Required work
Could you set down exactly the lines in the records below between the line holding "Y2AgGe2 (space group" and the line holding "tetragonal TaV3Mn2Os2 (space", inclusive?

─── Information given ───

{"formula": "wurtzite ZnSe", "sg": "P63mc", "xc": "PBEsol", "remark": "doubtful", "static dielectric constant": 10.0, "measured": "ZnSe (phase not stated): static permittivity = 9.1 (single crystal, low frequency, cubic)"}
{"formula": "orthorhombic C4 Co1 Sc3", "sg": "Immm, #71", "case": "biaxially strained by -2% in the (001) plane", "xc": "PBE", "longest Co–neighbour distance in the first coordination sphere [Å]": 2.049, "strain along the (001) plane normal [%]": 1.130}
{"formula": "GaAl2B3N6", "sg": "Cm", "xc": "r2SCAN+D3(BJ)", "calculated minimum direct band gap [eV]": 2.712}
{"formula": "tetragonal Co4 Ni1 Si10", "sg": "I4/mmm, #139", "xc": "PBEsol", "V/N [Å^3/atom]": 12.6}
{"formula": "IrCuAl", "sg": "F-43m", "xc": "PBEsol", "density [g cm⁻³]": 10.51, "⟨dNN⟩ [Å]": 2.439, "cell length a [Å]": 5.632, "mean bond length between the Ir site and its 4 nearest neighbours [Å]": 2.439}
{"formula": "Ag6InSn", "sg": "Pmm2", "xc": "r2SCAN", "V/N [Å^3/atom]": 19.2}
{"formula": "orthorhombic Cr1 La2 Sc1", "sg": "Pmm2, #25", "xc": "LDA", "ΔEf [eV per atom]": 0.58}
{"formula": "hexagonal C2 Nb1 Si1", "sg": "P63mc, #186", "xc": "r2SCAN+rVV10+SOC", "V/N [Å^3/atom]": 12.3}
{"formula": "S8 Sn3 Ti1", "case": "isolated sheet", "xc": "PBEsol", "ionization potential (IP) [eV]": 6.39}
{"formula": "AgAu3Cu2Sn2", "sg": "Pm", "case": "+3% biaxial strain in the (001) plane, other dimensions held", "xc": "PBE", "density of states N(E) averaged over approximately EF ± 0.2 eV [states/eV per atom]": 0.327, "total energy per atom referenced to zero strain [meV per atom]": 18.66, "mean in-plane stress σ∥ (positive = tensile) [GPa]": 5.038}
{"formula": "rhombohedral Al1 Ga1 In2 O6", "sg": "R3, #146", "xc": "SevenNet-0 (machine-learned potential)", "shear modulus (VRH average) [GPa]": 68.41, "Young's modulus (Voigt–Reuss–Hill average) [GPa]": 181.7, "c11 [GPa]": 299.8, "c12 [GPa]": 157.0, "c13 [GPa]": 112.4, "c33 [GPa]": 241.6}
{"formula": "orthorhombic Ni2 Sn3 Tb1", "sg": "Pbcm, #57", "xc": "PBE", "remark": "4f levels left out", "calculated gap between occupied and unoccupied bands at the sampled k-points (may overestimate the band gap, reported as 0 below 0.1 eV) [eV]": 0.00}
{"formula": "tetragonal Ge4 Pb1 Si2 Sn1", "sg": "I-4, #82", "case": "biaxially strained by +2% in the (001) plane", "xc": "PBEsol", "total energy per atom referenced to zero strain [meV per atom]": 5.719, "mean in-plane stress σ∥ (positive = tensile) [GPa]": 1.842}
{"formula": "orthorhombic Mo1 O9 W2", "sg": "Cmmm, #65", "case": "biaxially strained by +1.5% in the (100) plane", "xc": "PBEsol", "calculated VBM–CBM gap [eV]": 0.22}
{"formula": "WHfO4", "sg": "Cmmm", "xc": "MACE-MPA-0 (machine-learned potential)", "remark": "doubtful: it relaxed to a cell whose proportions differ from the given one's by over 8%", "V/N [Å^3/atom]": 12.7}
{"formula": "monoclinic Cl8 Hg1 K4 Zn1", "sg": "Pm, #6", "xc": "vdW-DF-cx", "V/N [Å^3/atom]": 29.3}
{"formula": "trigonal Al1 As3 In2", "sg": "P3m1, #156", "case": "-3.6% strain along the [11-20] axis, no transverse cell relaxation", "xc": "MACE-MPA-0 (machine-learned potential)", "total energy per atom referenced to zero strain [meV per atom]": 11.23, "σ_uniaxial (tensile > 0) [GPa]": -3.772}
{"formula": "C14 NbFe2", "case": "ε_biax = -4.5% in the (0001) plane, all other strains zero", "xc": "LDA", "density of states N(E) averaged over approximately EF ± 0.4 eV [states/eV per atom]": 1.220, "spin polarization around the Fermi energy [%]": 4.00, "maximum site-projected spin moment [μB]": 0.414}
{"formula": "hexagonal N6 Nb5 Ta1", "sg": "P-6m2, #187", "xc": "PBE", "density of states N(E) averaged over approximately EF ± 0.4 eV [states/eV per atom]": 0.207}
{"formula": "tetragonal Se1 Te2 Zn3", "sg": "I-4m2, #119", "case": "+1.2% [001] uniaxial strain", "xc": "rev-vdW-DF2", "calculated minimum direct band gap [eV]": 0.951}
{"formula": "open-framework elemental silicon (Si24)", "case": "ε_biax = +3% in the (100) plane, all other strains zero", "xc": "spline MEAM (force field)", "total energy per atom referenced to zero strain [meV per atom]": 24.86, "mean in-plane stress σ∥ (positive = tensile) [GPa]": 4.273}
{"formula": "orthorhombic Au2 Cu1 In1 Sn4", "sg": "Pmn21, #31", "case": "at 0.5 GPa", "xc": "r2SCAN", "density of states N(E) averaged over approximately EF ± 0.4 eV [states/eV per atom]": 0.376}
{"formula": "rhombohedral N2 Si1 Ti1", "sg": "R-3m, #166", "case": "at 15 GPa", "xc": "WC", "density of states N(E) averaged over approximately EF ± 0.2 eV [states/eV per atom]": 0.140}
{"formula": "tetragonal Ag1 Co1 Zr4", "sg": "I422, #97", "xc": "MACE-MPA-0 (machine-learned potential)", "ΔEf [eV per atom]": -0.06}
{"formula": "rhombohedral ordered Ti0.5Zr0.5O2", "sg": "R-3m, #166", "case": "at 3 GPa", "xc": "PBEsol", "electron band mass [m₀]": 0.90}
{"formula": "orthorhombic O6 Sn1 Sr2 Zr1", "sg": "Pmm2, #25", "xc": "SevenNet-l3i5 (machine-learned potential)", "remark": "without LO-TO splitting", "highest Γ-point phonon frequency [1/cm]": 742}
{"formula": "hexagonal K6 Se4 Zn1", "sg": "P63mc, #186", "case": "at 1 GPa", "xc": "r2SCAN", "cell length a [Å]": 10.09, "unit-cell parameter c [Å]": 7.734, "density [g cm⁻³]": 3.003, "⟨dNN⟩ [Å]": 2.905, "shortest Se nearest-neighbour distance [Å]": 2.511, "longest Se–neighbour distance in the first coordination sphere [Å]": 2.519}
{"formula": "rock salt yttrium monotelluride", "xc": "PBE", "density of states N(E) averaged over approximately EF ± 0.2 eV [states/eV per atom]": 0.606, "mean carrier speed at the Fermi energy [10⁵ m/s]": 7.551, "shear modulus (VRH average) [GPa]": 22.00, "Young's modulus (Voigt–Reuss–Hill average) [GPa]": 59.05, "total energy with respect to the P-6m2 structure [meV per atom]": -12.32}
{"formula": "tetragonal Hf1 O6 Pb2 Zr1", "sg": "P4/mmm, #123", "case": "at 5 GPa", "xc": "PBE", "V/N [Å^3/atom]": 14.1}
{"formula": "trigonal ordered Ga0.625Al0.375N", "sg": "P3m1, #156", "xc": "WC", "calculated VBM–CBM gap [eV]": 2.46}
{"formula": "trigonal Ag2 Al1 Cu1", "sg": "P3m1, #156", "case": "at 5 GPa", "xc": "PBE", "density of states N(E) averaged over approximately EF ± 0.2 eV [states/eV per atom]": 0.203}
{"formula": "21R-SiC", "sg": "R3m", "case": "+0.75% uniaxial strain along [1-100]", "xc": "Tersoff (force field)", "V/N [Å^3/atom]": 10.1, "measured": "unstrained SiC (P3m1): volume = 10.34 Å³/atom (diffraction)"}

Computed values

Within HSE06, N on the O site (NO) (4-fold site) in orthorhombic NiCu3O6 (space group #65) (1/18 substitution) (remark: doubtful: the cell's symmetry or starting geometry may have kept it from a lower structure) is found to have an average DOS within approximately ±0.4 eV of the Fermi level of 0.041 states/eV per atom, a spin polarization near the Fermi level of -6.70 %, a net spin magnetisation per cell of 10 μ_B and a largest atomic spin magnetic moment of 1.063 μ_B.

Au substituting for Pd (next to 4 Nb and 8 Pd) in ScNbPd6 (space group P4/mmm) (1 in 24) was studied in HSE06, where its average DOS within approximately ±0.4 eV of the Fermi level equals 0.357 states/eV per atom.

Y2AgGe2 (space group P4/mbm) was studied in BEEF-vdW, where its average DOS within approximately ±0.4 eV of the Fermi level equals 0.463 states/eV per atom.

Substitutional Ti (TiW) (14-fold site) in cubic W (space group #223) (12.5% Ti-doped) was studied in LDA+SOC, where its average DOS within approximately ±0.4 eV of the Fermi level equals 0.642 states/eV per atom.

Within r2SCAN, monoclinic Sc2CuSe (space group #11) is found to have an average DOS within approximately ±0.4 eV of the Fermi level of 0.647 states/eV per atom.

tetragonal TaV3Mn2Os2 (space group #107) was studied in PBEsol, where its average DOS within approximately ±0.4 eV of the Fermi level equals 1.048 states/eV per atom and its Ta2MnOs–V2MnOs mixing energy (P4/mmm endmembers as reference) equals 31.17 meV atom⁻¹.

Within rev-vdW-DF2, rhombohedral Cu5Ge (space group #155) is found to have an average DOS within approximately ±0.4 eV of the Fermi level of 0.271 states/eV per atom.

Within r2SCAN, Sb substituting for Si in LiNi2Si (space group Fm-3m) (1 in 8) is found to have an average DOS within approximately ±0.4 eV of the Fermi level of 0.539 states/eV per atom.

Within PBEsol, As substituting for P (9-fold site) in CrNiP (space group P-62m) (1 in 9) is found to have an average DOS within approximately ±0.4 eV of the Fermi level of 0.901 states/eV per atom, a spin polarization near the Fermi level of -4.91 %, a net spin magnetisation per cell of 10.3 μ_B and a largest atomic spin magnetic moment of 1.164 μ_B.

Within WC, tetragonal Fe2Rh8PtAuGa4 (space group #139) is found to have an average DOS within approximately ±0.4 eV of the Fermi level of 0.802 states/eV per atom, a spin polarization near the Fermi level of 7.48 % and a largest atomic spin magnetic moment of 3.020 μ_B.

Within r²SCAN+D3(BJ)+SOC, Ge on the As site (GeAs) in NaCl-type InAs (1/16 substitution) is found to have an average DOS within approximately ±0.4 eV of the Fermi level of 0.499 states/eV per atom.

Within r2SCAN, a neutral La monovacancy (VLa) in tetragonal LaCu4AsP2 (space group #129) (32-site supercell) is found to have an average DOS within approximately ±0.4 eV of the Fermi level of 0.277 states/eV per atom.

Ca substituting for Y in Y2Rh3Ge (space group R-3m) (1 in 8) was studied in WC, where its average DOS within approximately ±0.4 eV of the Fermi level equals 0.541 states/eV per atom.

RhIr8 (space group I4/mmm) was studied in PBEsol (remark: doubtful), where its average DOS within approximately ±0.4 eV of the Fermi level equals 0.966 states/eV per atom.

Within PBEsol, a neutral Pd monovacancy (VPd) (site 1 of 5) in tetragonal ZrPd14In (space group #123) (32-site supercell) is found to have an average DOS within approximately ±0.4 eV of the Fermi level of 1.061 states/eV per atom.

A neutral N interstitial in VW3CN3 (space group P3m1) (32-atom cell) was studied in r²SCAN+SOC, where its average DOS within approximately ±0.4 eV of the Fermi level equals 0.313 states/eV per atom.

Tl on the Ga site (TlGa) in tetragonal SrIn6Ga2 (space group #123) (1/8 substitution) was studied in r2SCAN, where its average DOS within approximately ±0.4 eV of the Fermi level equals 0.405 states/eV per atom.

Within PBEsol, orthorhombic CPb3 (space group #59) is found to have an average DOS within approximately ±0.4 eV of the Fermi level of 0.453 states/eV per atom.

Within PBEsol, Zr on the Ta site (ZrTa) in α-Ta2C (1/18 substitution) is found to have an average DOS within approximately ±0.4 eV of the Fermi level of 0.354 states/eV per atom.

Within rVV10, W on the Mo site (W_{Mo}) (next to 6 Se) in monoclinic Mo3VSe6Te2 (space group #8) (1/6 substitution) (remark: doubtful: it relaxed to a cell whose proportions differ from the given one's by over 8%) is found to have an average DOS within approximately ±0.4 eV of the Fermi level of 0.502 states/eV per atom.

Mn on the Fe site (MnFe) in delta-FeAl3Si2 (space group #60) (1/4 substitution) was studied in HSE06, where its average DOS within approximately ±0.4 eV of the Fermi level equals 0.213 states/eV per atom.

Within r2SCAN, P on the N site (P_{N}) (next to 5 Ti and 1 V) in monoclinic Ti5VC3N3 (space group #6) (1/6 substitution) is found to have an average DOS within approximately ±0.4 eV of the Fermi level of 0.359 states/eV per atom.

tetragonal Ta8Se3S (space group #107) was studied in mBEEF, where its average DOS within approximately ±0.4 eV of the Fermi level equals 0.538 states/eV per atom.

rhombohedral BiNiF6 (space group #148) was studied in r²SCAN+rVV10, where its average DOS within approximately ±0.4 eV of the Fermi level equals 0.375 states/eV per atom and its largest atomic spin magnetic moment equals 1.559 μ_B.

───

Response below
Y2AgGe2 (space group P4/mbm) was studied in BEEF-vdW, where its average DOS within approximately ±0.4 eV of the Fermi level equals 0.463 states/eV per atom.

Substitutional Ti (TiW) (14-fold site) in cubic W (space group #223) (12.5% Ti-doped) was studied in LDA+SOC, where its average DOS within approximately ±0.4 eV of the Fermi level equals 0.642 states/eV per atom.

Within r2SCAN, monoclinic Sc2CuSe (space group #11) is found to have an average DOS within approximately ±0.4 eV of the Fermi level of 0.647 states/eV per atom.

tetragonal TaV3Mn2Os2 (space group #107) was studied in PBEsol, where its average DOS within approximately ±0.4 eV of the Fermi level equals 1.048 states/eV per atom and its Ta2MnOs–V2MnOs mixing energy (P4/mmm endmembers as reference) equals 31.17 meV atom⁻¹.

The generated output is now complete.